In a statement, the firm said that footfall in stores was down by more than 7%, which hurt the most profitable element of the business. Revenues were able to climb partly because the chain sells some of its products though Iceland stores, and it said the deal was ‘performing better than expected.’ But really, that’s just the icing on the cake: most of the growth has come from Greggs’ expansion over the half-year. It opened 39 new shops and closed six, giving it a total portfolio of 1,604 nationally at the end of June. That expansion is set to accelerate in the second half, with plans to have opened 90 new premises by the end of the financial year.
The expansion means that like-for-like sales actually fell 2.3%, but the firm is investing in a major refurbishment programme of around 200 existing stores, as well as bringing dozens of Baker’s Oven stores under the Greggs brand umbrella. If and when the high street upturn comes – and people do need to eat tasty treats once in a while – it looks like Greggs will be in a strong position.

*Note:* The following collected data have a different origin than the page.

Simulation summary

Compound & Space group & System & Functional & Remark & Substitution energy [eV] \\
\hline
NbW$_{2}$MoS$_{8}$ & P1, #1 & point defect $\mathrm{Bi_{W}}$ (site 1 of 2), 1 out of 6 & r2SCAN+D3(BJ) & - & 4.90 \\
Hf3Te2 & I4/mmm & V substituting for Hf (10-fold site), 1 in 15 & BEEF-vdW & - & 0.65 \\
Ag$_{2}$In$_{2}$GeSe$_{6}$ & Cc, #9 & vanadium substitutional on Ge, 1 out of 4 & GGA-PBEsol & - & -0.39 \\
Ti$_{2}$Rh & I4/mmm, #139 & point defect $\mathrm{Ta_{Rh}}$, 1 out of 9 & HSE & - & 3.60 \\
MgAgSe$_{2}$O$_{6}$ & C2/m, #12 & point defect $\mathrm{Sb_{Se}}$, 1 out of 6 & AM05 & doubtful: it includes the strain energy of another functional's geometry & -0.23 \\
MgW2O6 & Pmn21 & N substituting for O (site 1 of 4), 1 in 24 & N12 & doubtful: it includes the strain energy of another functional's geometry & 2.52 \\
VZn$_{7}$ & Fm$\bar{3}$m, #225 & point defect $\mathrm{Ga_{Zn}}$ (next to 12 Zn), 1 out of 28 & r²SCAN & doubtful & -0.10 \\
CrB-type NbB & Cmcm & Mg substituting for Nb, 1 in 14 & GGA-PBEsol & - & 2.58 \\
ramsdellite TiO2 & Pnma & Ce substituting for Ti, 1 in 8 & GAM & - & 0.13 \\
La$_{5}$Pb$_{3}$S & P6$_{3}$/mcm, #193 & point defect $\mathrm{Sb_{Pb}}$, 1 out of 12 & HSE & - & -1.07 \\
Sc$_{4}$RhCo$_{2}$Zn & R$\bar{3}$m, #166 & point defect $\mathrm{Pt_{Rh}}$, 1 out of 4 & SevenNet-l3i5 (machine-learned potential) & - & -0.51 \\
SrAgSi & I$\bar{4}$m2, #119 & point defect $\mathrm{Au_{Ag}}$, 1 out of 10 & r2SCAN+SOC & doubtful: it includes the strain energy of another functional's geometry & -1.02 \\
Ti$_{3}$Se$_{2}$ & I4/mmm, #139 & point defect $\mathrm{Te_{Se}}$, 1 out of 10 & HSE06+D3(BJ) & doubtful: it includes the strain energy of another functional's geometry & 1.22 \\
SnPSe$_{3}$ & P2$_{1}$/c, #14 & point defect $\mathrm{Bi_{Se}}$ (site 2 of 3), 1 out of 24 & HSE & - & 1.51 \\
double perovskite calcium orthotellurate & - & point defect $\mathrm{P_{O}}$ (site 2 of 3), 1 out of 24 & r2SCAN+D4 & doubtful: it includes the strain energy of another functional's geometry & 6.85 \\
In2Si2O7 & Fd-3m & Cr substituting for Si, 1 in 8 & HSE & - & 2.94 \\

Simulation summary

V3Ga2N (space group P4132); r2SCAN+rVV10; B_0 220 GPa
Ba3Ti2O6 (space group I4/mmm); r2SCAN; B_0 106 GPa
HoPd2Si (space group Pnma); r2SCAN; B_0 140 GPa
CuHg2BSe4 (space group I-42m); r2SCAN+rVV10; B_0 69 GPa
Sc16Cu32Ga15Si (space group Im-3m); r2SCAN; B_0 120 GPa
Fe6Ga2B (space group P-62m); r2SCAN; B_0 161 GPa
Ti2Ta2C3 (space group C2/m); r2SCAN; B_0 233 GPa
RhSbAs (space group P21/c); r2SCAN; B_0 131 GPa
LaAsO3 (space group P21/m); r2SCAN; B_0 107 GPa
Li3CuO3 (space group P42/mnm); r2SCAN+rVV10; B_0 88 GPa
SrPdCu (space group Imma); r2SCAN; B_0 75 GPa
Ni8InB15O32 (space group P1); r2SCAN+U; B_0 193 GPa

First-principles data

formula	space group	system	method	remark	result
Mg4 O12 Ti3 Zr1	P1̄	-	rSCAN	doubtful: it includes the strain energy of another functional's geometry	formation energy referenced to the Pnma phases of MgTiO₃ and MgZrO₃ 9.859 meV/atom
Ga1 Nb1 O5 Sr1	C2/c	-	SevenNet-0 (machine-learned potential)	-	bulk modulus K 100 GPa
Bi1 O3 Sb1	P2₁	-	HSE	doubtful: it includes the strain energy of another functional's geometry	formation energy referenced to the P21/c phases of Bi₂O₃ and Sb₂O₃ -4.648 meV/atom
Ru4 V3 Zn1	R3̄m	-	HSE	doubtful: it includes the strain energy of another functional's geometry	enthalpy of formation -0.48 eV/atom
O4 Sn3 Zn1	Amm2	2D sheet, 1L	HSE06+D3	doubtful	valence band maximum below the vacuum level 5.42 eV
As5 B1 Ga2 In2	I4̄m2	(100) slab, 7.9 Å slab	HSE	-	calculated electronic band gap 0.71 eV
SnGe2Se2Te	P3m1	-	PET-MAD-S 1.6 (machine-learned potential)	-	bulk modulus K 28 GPa
FeIr7	I4/mmm	Mn substituting for Fe, 1 in 4	GGA-PBEsol	doubtful	M_tot per cell 0.308 Bohr magnetons
Al1 Ga2 Hf2	Fdd2	(100) slab, 7.0 Å slab	HSE	-	average DOS within approximately ±0.2 eV of the Fermi level 0.466 states/eV per atom
Cd2 Hg3 S2 Te6 Zn3	C2	-	r²SCAN	-	cell volume per atom 30.1 Å3/atom
G-phase Ti₆Ni₇Al₁₆	-	neutral nickel vacancy (V_{Ni}) (site 2 of 2), 29-site supercell	r²SCAN	-	average outward movement of the atoms coordinating the defect site -0.024 Å; largest atomic shift in the host crystal 0.094 Å
Co1 Cu1 P1	P4/nmm	-	HSE	-	calculated electronic band gap 0.00 eV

Computed values

Task: estimate the PET-OMat-S (machine-learned potential) result for BaSr2Cd intermetallic (I4/mmm, No. 139).
Answer: bulk modulus 13 GPa

Task: estimate the PBEsol result for V3HfCN3 (I4mm, No. 107).
Answer: bulk modulus 304 GPa

Task: estimate the PBEsol result for Ta3Nb2CN4 (P3m1, No. 156).
Answer: bulk modulus 340 GPa

Task: estimate the SevenNet-l3i5 (machine-learned potential) result for Nb4C2PS (P-6m2, No. 187).
Answer: bulk modulus 174 GPa

Task: estimate the r2SCAN result for Sn3As2Se6 (P-3).
Answer: bulk modulus 31 GPa

Q: What does r2SCAN give for BiSbSiO5 (Cm, No. 8)?
A: The bulk modulus is 76 GPa.

Task: estimate the HSE06 result for Pd3CuAg2 intermetallic (P-3m1, No. 164).
Answer: bulk modulus 128 GPa

Q: What does rVV10 give for MoZr2Se3Te3 (Cm, No. 8) (remark: not the ground state)?
A: The bulk modulus is 27 GPa.

Task: estimate the GAM result for LiIrSe2 (lithium iridium selenide) (P-3m1, No. 164).
Answer: bulk modulus 54 GPa

Task: estimate the PBEsol result for Nb4GaGeC2 (P-6m2).
Answer: bulk modulus 198 GPa

Task: estimate the PBEsol result for Hf2TiN (hafnium titanium nitride) (Immm, No. 71).
Answer: bulk modulus 165 GPa

Q: What does PET-OMat-S (machine-learned potential) give for NbW2AlN4 (niobium tungsten aluminum nitride) (P3m1, No. 156) (remark: doubtful: the cell is unstable against strain in DFT)?
A: The bulk modulus is 237 GPa.

Q: What does PBEsol give for AlPdAu6 intermetallic (I4/mmm, No. 139)?
A: The bulk modulus is 173 GPa.

Q: What does Stillinger-Weber (force field) give for Zn3S2Te (I-4m2, No. 119)?
A: The bulk modulus is 90 GPa.

Task: estimate the PBEsol result for Zn4TaPN6 (Cm, No. 8).
Answer: bulk modulus 169 GPa

Task: estimate the PBEsol result for MgCdZn2O4 (magnesium cadmium zinc oxide) (I-4m2, No. 119).
Answer: bulk modulus 166 GPa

crystal & symmetry & case & method & remark & result \\
\hline
monoclinic HfO2 & P21/c & Br on O's site, in its lowest form at each charge & r2SCAN meta-GGA & the supercell may bias an open shell's anisotropy; not checked against measurements & algebraically smallest eigenvalue of P$_{ij}$, the elastic dipole tensor, in the 0 charge state (positive if the crystal expands) 4.6 eV; middle principal value of the elastic dipole tensor P$_{ij}$ at q = 0 (positive = expands the crystal) 10.8 eV; largest principal value of the elastic dipole tensor in charge state 0 (positive for lattice expansion) 26.9 eV \\
4H-SiC & - & Be$_\text{C}$ defect, in its lowest form at each charge & DD-r²SCAN & the same atoms are lower as another defect; not checked against measurements & min eig(P$_{ij}$), elastic dipole tensor, q = -2, E$_F$ − E$_{VBM}$ = 0 (positive for expansion) 13.4 eV; elastic dipole tensor, middle principal component, q = -2, E$_F$ at VBM, positive if the defect expands the lattice 13.4 eV; most positive principal value of the elastic dipole tensor for charge state -2, Fermi level pinned at the VBM (positive for an expansive defect) 21.3 eV \\
theta-Al$_2$O$_3$ & - & H$_\text{i}$ defect, in its lowest form at each charge & HSE06 hybrid DFT & not checked against measurements & min eig(P$_{ij}$), elastic dipole tensor, q = -1, E$_F$ − E$_{VBM}$ = 0 (positive for expansion) 2.1 eV; elastic dipole tensor, middle principal component, q = -1, E$_F$ at VBM, positive if the defect expands the lattice 6.6 eV; most positive principal value of the elastic dipole tensor for charge state -1, Fermi level pinned at the VBM (positive for an expansive defect) 12.4 eV \\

Computed values

## tetragonal VAuAg₂S₄(100) surface (space group I4̄2m), 11.1-Å-thick slab
DFT-HSE06 results
electron affinity (EA): 5.28 eV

* P-4m2 InGaSb2(100) [zincblende (110)] on F-43m AgI(110): r²SCAN+rVV10 with dielectric-dependent hybrid r²SCAN band edges (remark: not checked against measurements) E$_{v}$(InGaSb$_{2}$) - E$_{v}$(AgI) 1.60 eV, E$_{c}$(InGaSb$_{2}$) - E$_{c}$(AgI) -1.32 eV
* rhombohedral GeSb$_{2}$Te$_{4}$(0001)/rock-salt KF(100) junction: r²SCAN+rVV10 with HSE06 band edges E$_{v}$(GeSb$_{2}$Te$_{4}$) - E$_{v}$(KF) 3.45 eV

compound	symmetry	system	method	remark	surface energy [J/m²]
(100)-oriented tetragonal ordered Hf0.5Zr0.5O2 surface	I-4m2, No. 119	4.0 Å thin film	MACE-MPA-0 (machine-learned potential)	-	0.8
rock-salt AgCl	Fm-3m	(110) surface, 3.8 Å film	PET-OMAD-S (machine-learned potential)	-	0.3
sinoite (Si2N2O)	-	(110) surface plane, 4.7 Å thin film	PET-OMAD-S (machine-learned potential)	-	1.9
(100)-oriented MoSi2-type Zr2Pd surface	I4/mmm, No. 139	5.0 Å thin film	r²SCAN	doubtful: it includes the strain energy of another functional's geometry	2.0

According to r2SCAN+rVV10, B1 Cu1 S2 [#29] has a net magnetic moment μ of 0.00 μB per atom.
According to r2SCAN+rVV10, the Ba1 Pb2 S3 (130) surface [#71] has an IP of 4.38 eV.
At the r2SCAN+D4 level, Sb1 Te2 V3 [#63] shows a bulk modulus K of 75 GPa.
At the r²SCAN level, the Ir4 Na1 Nb4 O24 Sr7 (11-20) surface [#146] shows a specific surface energy of 1.52 J/m².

Computed values

Q: What does DFT-r2SCAN give for AgAu₄Pd₄(100) surface (space group #139) (4.2 Å film)?
A: The calculated VBM–CBM gap is 0.0 eV.

Q: What does TASK give for ordered Mg₀.₆Hg₀.₄S₀.₂Te₀.₈ (space group #8)?
A: The calculated VBM–CBM gap is 1.2 eV.

Q: What does HISS give for CuAgGeSe₃ (space group #9)?
A: The calculated VBM–CBM gap is 0.8 eV.

Q: What does DFT-HSE06 give for ordered Mg₀.₆Hg₀.₄Se₀.₁S₀.₁Te₀.₈ (space group #6)?
A: The calculated VBM–CBM gap is 1.2 eV.

Task: estimate the DFT-PBEsol result for a (11-20) film of PtAg3 (about 8 Å thick ({110} on the underlying cubic axes), with Mg for the outermost Ag).
Answer: calculated VBM–CBM gap 0.0 eV

Q: What does optPBE-vdW give for Sn₂CuAs₃(010) surface (space group #9) (18.7 Å film)?
A: The calculated VBM–CBM gap is 0.0 eV.

Q: What does DFT-HSE06 give for AlMn₂Si(110) surface (space group #123) (4.1 Å film)?
A: The calculated VBM–CBM gap is 0.0 eV.

Q: What does DFT (LDA) give for Ga₂B₃P₅ (space group #8)?
A: The calculated VBM–CBM gap is 0.3 eV.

Perhaps more attention than ever was given to high street bakeries in the wake of George Osborne’s ‘pasty-tax’ and the subsequent U-turn earlier this year. The tax was designed to squeeze some cash out of hot foods served in the bakeries, but was shelved after confusion about what constitutes ‘hot food’ arose. Is it ‘cooked’ when it’s kept at room temperature or not? Who knows?
Greggs’ statement didn’t mention it, but we reckon the whole affair ended up being a useful but of promotion for the chain. Having their cake and eating it, so to speak.